From: Tony Rogerson on
Smoke and mirrors --CELKO--

It's well documented the nested sets model does not scale on SQL Server.

You also mention you do not need to use UPDATE to remove sub-trees yet in
your example you use errr.. UPDATE!

The other problem with your implementation of nested sets is that there is
no history - you have to copy the entire data to form history - for each
change!!! Horrendous.

--ROGGIE--

"--CELKO--" <jcelko212(a)earthlink.net> wrote in message
news:86d96022-b12c-47d2-85f7-195513f026a1(a)u9g2000prm.googlegroups.com...
>>> The nested sets model does not scale compared to other solutions.<<
>
> Next month I will be consulting in Chicago for a company that makes a
> product which extracts data from SAP into SQL Server for reporting.
> The emails with the negations specifically thanked me for the Nested
> Sets model. Several years ago, I re-designed a portal control package
> with the Nested Sets model. The schema was reduced from about sixty
> tables to six.
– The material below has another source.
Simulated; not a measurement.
{"formula": "Ag4AuZn8", "space_group": "Pmm2", "property": "orbital make-up of the electronic states", "method": {"name": "r²SCAN, with Löwdin's projections of the states", "program": "our DFT code", "known_error": "In our tests on 61 crystals, our DFT code and VASP agreed within 0.05 eV on a centre and 1 point on a share nine times in ten, but another choice of orbitals often changes a share by 10 to 60% of itself, and typically moves a centre by 0.1 eV, or by 0.3 for an early metal's d and 0.7 for a metal's p."}, "notes": ["Our DFT code projects the states on free atoms' orbitals, made orthogonal by Löwdin's method, and our own script averages over energy, so counts and shares are approximate.", "A shell's centre is the mean energy of the middle 80% of its filled states, over all its element's atoms, and its marks are the means around their 10% and 90% points. Its count includes its share of the bonds, so a formally empty shell has one too.", "In our tests against measurement (in arXiv:1505.05245 and arXiv:2007.11150), r²SCAN put the d states of Zn and Cd 1.6 to 3.2 eV too high.", "Energies are from the Fermi level, and states are counted down to −12 eV, or −17 for Zn 3d. A shell may have gaps between its marks, so its centre is a mean and needn't be a level. Weight in a distant band can pull a mark far out, and the centre too.", "Densities of states are of both spins, and are converged to about 5%, except beside narrow peaks and in dips. Those at the Fermi level are averaged over about 0.1 eV, so beside a steep edge they take in its tail.", "These states are calculated without spin–orbit coupling, which would split Au 5d."], "caution": "Some of these results are doubtful; see the notes after them.", "values": {"filled_shells": {"Ag 4d": {"electrons_per_atom": 9.9, "centre_eV": -5.42, "lower_mark_eV": -7.0, "upper_mark_eV": -4.2}, "Au 5d": {"electrons_per_atom": 9.8, "centre_eV": -4.91, "lower_mark_eV": -6.7, "upper_mark_eV": -3.5}, "Zn 3d": {"electrons_per_atom": 10.0, "centre_eV": -7.89, "lower_mark_eV": -8.4, "upper_mark_eV": -7.1}}, "states_at_the_fermi_level_per_eV_per_atom": 0.21, "mean_states_per_eV_per_atom_in_ranges_from_the_fermi_level": {"−1.5 to 0 eV": 0.26, "−0.3 to 0 eV": 0.22, "0 to 0.3 eV": 0.2, "0 to 1.5 eV": 0.23}, "shares_at_the_fermi_level_percent": {"Ag 4d": 4, "Au 5d": 2, "Zn 3d": 1, "the rest": 93}, "states_at_the_fermi_level_per_eV_per_atom_of_its_element": {"Ag 4d": 0.031, "Au 5d": 0.044, "Zn 3d": 0.004}}, "structure": {"cell": {"a": 2.988, "b": 4.341, "c": 15.594}, "sites": [["Ag", "1a", 0, 0, 0], ["Ag", "1b", 0, 0.5, 0.1367], ["Ag", "1c", 0.5, 0, 0.4128], ["Ag", "1d", 0.5, 0.5, 0.623], ["Au", "1a", 0, 0, 0.7169], ["Zn", "1a", 0, 0, 0.2722], ["Zn", "1a", 0, 0, 0.5558], ["Zn", "1b", 0, 0.5, 0.4582], ["Zn", "1b", 0, 0.5, 0.8165], ["Zn", "1c", 0.5, 0, 0.1398], ["Zn", "1c", 0.5, 0, 0.856], ["Zn", "1d", 0.5, 0.5, -0.0333], ["Zn", "1d", 0.5, 0.5, 0.295]], "relaxed_in": "r²SCAN", "starting_structure": "a calculated one from the Alexandria database"}, "ground_state": {"method": "r²SCAN", "program": "our DFT code", "energy_above_hull_meV_per_atom": 63, "magnetic_order": "none"}, "notes_on_the_results": {"notes": ["Within 1.5 eV of the Fermi level the density of states, per eV and atom and averaged over about 0.1 eV, is highest (0.31) at the lower end of that range. Within 1.5 eV of the Fermi level it is lowest (0.20) at +0.50 eV.", "The rest of the states lies in shells that aren't named, such as most elements' outer s, or in no orbital, as between the atoms. At the Fermi level it is so large that the named shells are a poor description. Most metals' empty p shells aren't projected on, so their neighbours' counts and shares take in part of that weight.", "The remaining notes are on the crystal's structure and ground state.", "The crystal's relaxation moved far from the starting structure."]}, "run_times": {"this_property": ["Our DFT code, r²SCAN single point with density of states (13 atoms, 288 k-points, 1,650-point k-mesh for the density of states): 51 s on 16 vCPUs (AMD EPYC)."]}}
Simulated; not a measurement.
{"formula": "YPO4", "space_group": "I4_1/amd", "property": "point defect", "of": {"defect": "Ho on Y's site"}, "method": {"name": "HSE06 supercell at one k-point, with the atoms held where r²SCAN left them after a search in PBEsol, and corrected for its size, with the 4f electrons of Ho held in the core, as many as Ho³⁺ has", "program": "VASP 6.6.1, with our DFT code for the band gap and the permittivities, and pydefect 0.10.1 for the correction", "known_error": "This sort of defect wasn't checked systematically, but donors' levels deeper than 0.1 eV were 0.3 eV from measured ones on average, and anion vacancies' 0.5 eV; any level at which the 4f shell of Ho gains or loses an electron is missing, and so is any charge that needs one."}, "notes": ["Charges from +2 to −2 were calculated, in a supercell of 72 atoms whose images lie 9.8 Å apart. There, at one mean-value k-point, away from Γ, VASP relaxed 15 defect structures with PBEsol, and then, with r²SCAN, the best at each charge that the defect held. A relaxation stops, often at its first step in the second functional, once it is predicted to gain under 4 meV more in the first or 8 meV in the second, and that gain is counted. One that runs out of steps may have up to 50 meV left. The size correction (after Kumagai and Oba) uses a static permittivity of 8.2 to 9.3 by axis.", "An electron that might trap itself beside it wasn't sought.", "The remaining notes are on the crystal's structure and ground state.", "The gap in r²SCAN is typically 20 to 30% too narrow, by our tests."], "caution": "Some of these results are doubtful; see the notes after them.", "values": {"stable_charges": null, "transition_levels": null}, "structure": {"origin_choice": 2, "cell": {"a": 6.904, "c": 6.026}, "sites": [["Y", "4a", 0, 0.75, 0.125], ["P", "4b", 0, 0.25, 0.375], ["O", "16h", 0, 0.0754, 0.2157]], "relaxed_in": "r²SCAN", "starting_structure": "a measured one from the Crystallography Open Database"}, "ground_state": {"method": "r²SCAN", "program": "our DFT code", "energy_above_hull_meV_per_atom": 0, "magnetic_order": "none"}, "notes_on_the_results": {"notes": ["VASP then ran HSE06 on two of the defect's structures and on the perfect cell, with the atoms held. Those are the states that were stable in r²SCAN or might become so, and the hybrid hasn't tested any other charge. The valence-band top is the perfect cell's highest level, moved by r²SCAN's step from its k-point to the true top, and the gap of 7.8 eV is HSE06's by our DFT code.", "Its levels in HSE06 aren't settled, since the study in r²SCAN, with self-interaction taken out, traps a hole on it, and the hybrid binds it less than that study does, and by under 0.6 eV if at all, on a structure from that study.", "Counting from the valence-band top, the study from r²SCAN's energies, in the same gap, has (+1/0) at 0.53 eV. That study's energy at a charge of +1 isn't plain r²SCAN's, whose self-interaction tends to spread a carrier. The trapped hole's energy is taken from its orbital, as calculated in the same structure without that carrier. Not all of that study's levels are settled.", "These further numbers aren't settled. By HSE06's own states, at +1 and 0, (+1/0) lies 0.19 eV inside the valence band, and the charge is 0 throughout the gap.", "The remaining notes are on the crystal's structure and ground state.", "Learned potentials relaxed some other structures of this formula and put them higher, and DFT didn't calculate them, so one may still be lower."]}, "run_times": {"this_property": ["Our DFT code, r²SCAN single point (12 atoms, 4×4×4 k-mesh): 6 s on 4 vCPUs (AMD EPYC).", "Our DFT code, HSE06 single point with band energies (12 atoms, 32 k-points, bands at 3 k-points): 19 s on 16 vCPUs (AMD EPYC).", "Our DFT code, r²SCAN single point with band energies (12 atoms, 5×5×5 k-mesh, bands at 4 k-points): 7 s on 4 vCPUs (AMD EPYC).", "Our DFT code, r²SCAN DFPT Γ-point phonons, permittivity and Born charges with their ground state (12 atoms, 4×4×4 k-mesh, further k-points of its own for the field's response): 24 s on 16 vCPUs (Intel Xeon).", "pydefect, finite-size charge corrections, 18 runs: 2 to 4 s each on 4 vCPUs (AMD EPYC), summing to 48 s.", "Its runs, timed or not, include those on the perfect crystal, and the semilocal search for the defect's structures."]}}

We tested it on tree with seven levels and about 100K
> nodes. The performance improvement 2-3 orders of magnitude. In
> fairness, the old code had gotten a bit out of hand. People had added
> data integrity checking in triggers and code and we were able to do it
> in the DDL instead.
>
>>> To remove nodes not only do you have to delete the node rows but you
>>> also have to update the left/right columns to "fix" the order that the
>>> nested sets model relies on (hardly relational!). <<
>
> No, you don't have to updated (lft, rgt) values if all you want to use
> is the containment property. If you want to use the "algebraic"
> property to get the size of subtrees, then you close gaps and that is
> easily done.
>
> The nice part is that the tree structure is in a table with very short
> rows (two integers and the foreign key to the nodes are, say, 16 to 20
> bytes per row), so a lot of them fit into a data page. Use a
> clustered index and most operations use a simple table scan that
> starts at lft value and stops at the matching rgt.
>
> But why be abstract? Bill, here is the code:
>
> /* remove subtree rooted at given node */
> CREATE PROCEDURE DeleteSubtree (@my_node_id <type>)
> AS
> BEGIN
> -- remove subtree
> DELETE FROM NestTree
> WHERE node_id
> IN (SELECT Subtree.node_id
> FROM NestTree AS Root,
> NestTree AS Subtree
> WHERE Root.node_id = @my_node_id
> AND Root.lft BETWEEN Subtree.lft
> AND Subtree.rgt);
> -- close gaps option
> UPDATE NestTree
> SET lft = (SELECT COUNT(*)
> FROM LftRgt.seq_nbr
> WHERE seq_nbr <= lft),
> rgt = (SELECT COUNT(*)
> FROM LftRgt.seq_nbr
> WHERE seq_nbr <= rgt);
> END;
>
> I am assuming you have a view defined this way, but these days, you
> might use a CTE on the UPDATE statement instead.
>
> CREATE VIEW LftRgt (seq_nbr)
> AS SELECT lft FROM NestTree
> UNION ALL
> SELECT rgt FROM NestTree;
>
> I left a WHERE clause off of the UPDATE statement so that the entire
> tree will be compressed. If you are sure that this procedure is
> working on a tree without any prior gaps in it, then add it and get
> another boost in performance.
>
>>> Concurrency problems are abound with a nested sets implementation that
>>> has even a slightly volatile hierarchy. <<
>
> One of the projects I know of that was done with a Nested Sets model
> was a newsgroup, like this one. They like the performance since it was
> better than their previous Adjacency List model and made no mention of
> concurrency problems.
>
> Since subtrees are contiguous in physical storage with a clustered
> index, page locking works fairly well. The trick is to use a higher
> percentage of free space when you have a volatile hierarchy. But that
> applies to other models as well.